Task to complete:
Check each statement against the text on NeuRepTrace dataset configuration. For each one, reply yes or no and quote the exact words of the text that decide it: (a) Configs for time-resolved decoding can only be written in YAML. (b) Dataset-specific file conventions are kept outside Python workflow code. (c) Changing individual values requires making a copy of the config.

Source text START

Dataset configuration
NeuRepTrace can run time-resolved decoding from JSON or YAML configs. The config
keeps dataset-specific file conventions outside Python workflow code, which makes
legacy project layouts such as PyMEGDec's Part*Data.mat files expressible as a
recipe rather than a separate package.
Commands
Validate a config and all referenced input files:
neureptrace validate-dataset-config configs/bush_meg/stimulus_decoding.yml --check-files
Print the effective config after overrides, participant expansion, and input-file resolution:
neureptrace validate-dataset-config configs/bush_meg/stimulus_decoding.yml \
--set participants.ids=2 \
--print-effective-config
Run the configured decoder:
neureptrace decode-from-config configs/bush_meg/stimulus_decoding.yml
Override individual values without copying the config:
neureptrace decode-from-config configs/bush_meg/stimulus_decoding.yml \
--set participants.ids='[2,3,4]' \
--set decoding.classifier=lda \
--set preprocessing.pca_components=50
Override values are parsed as JSON scalars when possible, so lists should be quoted as JSON.

Source text END
Data excerpt START

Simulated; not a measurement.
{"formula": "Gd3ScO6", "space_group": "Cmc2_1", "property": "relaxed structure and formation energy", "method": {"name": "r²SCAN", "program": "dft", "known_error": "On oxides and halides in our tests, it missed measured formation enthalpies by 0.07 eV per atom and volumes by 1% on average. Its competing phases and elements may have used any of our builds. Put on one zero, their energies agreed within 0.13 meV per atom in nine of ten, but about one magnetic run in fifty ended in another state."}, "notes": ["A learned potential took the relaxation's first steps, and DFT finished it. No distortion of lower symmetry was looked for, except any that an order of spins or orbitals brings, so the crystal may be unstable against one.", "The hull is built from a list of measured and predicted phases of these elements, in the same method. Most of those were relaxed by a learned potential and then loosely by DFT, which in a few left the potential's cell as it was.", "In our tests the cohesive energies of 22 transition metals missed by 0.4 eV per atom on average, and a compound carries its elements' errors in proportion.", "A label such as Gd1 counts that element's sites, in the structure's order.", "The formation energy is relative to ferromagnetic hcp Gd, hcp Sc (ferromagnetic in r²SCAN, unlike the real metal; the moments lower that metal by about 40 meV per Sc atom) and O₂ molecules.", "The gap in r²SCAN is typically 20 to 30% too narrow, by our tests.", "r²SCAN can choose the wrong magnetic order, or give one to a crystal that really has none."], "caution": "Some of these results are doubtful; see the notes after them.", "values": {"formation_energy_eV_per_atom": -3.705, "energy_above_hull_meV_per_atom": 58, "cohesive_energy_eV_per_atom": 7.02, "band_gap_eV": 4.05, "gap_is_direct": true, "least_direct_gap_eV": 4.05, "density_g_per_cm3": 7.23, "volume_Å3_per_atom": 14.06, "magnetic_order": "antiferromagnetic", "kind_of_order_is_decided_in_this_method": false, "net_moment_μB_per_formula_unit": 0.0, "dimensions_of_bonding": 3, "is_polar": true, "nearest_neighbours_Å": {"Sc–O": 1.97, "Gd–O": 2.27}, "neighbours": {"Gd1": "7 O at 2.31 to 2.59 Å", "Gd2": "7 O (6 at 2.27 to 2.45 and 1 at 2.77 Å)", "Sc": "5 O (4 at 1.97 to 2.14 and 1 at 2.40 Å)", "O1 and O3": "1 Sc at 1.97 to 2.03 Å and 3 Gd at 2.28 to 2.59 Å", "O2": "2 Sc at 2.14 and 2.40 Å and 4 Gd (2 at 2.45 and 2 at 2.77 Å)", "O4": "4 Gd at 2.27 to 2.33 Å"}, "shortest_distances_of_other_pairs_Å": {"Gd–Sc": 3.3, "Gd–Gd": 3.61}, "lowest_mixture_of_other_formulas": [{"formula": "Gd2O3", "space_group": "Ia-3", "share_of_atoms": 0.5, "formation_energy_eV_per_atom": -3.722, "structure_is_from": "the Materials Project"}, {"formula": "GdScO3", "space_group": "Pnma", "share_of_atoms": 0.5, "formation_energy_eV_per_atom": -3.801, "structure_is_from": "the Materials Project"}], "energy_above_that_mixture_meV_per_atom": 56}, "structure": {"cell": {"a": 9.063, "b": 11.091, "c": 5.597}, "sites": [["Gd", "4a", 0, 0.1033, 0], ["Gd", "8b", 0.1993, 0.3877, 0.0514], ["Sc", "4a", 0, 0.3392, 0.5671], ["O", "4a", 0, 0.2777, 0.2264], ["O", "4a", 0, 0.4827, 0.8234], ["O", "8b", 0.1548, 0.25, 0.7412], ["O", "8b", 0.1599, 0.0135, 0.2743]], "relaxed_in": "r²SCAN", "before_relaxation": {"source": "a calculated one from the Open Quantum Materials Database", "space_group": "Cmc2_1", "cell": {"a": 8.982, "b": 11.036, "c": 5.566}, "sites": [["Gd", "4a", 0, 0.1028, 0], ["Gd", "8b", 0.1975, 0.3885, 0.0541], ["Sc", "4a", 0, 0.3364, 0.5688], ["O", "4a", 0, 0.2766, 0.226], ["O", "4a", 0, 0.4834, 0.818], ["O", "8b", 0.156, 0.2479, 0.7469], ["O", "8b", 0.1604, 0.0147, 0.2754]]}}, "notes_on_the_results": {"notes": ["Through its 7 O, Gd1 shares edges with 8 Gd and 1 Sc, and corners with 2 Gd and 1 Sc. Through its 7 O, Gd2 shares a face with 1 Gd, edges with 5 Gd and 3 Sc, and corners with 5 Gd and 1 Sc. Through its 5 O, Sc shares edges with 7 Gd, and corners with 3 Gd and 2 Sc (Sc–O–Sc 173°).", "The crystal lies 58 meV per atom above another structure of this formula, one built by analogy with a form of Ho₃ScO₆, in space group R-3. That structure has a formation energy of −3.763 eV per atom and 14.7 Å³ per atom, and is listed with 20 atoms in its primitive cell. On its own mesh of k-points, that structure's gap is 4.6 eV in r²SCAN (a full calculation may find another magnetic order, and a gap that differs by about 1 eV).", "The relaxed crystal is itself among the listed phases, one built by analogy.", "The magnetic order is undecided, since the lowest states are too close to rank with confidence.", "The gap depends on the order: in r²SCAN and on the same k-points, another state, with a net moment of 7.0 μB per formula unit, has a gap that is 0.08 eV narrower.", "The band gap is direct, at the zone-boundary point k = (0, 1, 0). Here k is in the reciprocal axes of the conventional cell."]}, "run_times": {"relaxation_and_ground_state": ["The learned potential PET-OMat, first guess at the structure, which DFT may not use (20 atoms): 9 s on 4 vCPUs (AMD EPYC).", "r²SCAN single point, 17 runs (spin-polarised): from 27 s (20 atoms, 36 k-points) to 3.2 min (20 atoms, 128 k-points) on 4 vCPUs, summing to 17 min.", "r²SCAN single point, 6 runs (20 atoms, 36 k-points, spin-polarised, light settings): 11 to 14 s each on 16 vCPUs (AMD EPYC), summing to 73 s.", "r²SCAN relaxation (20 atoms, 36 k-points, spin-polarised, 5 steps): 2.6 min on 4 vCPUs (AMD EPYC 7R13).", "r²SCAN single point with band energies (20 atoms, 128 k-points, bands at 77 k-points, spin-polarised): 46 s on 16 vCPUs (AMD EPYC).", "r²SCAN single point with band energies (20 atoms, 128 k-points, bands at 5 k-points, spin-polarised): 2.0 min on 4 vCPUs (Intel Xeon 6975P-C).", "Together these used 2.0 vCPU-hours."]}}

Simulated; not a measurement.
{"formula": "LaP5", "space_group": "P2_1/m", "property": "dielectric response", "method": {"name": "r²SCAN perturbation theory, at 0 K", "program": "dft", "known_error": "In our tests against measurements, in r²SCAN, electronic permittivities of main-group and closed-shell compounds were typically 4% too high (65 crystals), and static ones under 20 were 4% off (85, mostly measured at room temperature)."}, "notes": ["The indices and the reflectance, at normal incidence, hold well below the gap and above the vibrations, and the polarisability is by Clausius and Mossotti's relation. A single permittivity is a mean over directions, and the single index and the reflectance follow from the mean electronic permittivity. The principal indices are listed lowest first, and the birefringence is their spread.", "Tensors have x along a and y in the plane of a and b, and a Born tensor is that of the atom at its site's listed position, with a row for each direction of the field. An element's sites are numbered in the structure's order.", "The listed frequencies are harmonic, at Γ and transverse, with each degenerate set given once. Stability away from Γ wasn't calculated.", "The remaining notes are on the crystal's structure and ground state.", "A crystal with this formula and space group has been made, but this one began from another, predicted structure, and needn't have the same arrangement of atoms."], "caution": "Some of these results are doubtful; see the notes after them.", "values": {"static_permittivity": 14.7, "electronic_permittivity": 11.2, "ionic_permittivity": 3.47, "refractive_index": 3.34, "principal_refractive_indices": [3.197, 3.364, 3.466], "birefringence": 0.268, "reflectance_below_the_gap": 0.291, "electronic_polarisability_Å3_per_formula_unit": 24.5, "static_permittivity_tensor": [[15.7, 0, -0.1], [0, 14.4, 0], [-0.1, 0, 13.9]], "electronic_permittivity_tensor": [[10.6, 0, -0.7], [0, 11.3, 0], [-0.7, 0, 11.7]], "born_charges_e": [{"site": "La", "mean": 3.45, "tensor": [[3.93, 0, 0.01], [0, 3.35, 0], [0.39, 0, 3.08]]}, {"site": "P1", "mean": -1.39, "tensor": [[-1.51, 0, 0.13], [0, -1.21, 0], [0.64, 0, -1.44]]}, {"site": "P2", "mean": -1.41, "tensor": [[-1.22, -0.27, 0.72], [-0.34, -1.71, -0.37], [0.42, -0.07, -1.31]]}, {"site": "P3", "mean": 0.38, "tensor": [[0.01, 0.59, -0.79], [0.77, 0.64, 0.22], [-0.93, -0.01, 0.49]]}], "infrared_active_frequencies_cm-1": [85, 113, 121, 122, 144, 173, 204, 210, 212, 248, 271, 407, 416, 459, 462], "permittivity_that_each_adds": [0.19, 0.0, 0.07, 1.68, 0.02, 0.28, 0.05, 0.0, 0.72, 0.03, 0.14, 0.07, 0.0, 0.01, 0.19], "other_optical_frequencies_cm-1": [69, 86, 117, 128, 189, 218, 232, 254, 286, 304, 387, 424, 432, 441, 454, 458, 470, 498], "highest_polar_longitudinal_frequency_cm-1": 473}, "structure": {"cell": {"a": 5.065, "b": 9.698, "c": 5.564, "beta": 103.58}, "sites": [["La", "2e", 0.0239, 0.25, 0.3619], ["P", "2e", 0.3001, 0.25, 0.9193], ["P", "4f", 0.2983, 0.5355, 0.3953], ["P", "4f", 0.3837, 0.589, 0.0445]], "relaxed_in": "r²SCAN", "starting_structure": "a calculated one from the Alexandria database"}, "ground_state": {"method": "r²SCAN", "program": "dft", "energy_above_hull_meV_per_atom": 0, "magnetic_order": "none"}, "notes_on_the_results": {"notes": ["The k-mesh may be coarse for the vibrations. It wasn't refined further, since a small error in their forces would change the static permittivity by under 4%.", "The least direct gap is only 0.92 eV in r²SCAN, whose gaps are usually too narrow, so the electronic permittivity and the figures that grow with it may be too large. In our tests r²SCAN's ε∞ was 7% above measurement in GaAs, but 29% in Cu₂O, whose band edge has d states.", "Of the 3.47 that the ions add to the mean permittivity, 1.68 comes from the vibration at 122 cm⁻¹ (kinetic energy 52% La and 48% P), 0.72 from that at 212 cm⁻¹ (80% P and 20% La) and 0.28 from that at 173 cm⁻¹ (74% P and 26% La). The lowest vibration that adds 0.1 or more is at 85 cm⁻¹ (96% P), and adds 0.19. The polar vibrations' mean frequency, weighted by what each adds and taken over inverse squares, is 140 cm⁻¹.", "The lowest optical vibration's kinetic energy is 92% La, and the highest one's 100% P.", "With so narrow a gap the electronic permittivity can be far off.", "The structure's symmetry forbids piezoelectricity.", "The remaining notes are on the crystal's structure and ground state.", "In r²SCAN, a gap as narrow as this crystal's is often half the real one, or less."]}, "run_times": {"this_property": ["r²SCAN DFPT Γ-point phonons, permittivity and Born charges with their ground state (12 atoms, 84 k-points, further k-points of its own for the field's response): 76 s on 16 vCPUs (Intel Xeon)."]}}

Data excerpt END

Problem solution:
(a) No: "NeuRepTrace can run time-resolved decoding from JSON or YAML configs."
(b) Yes: "keeps dataset-specific file conventions outside Python workflow code"
(c) No: "Override individual values without copying the config"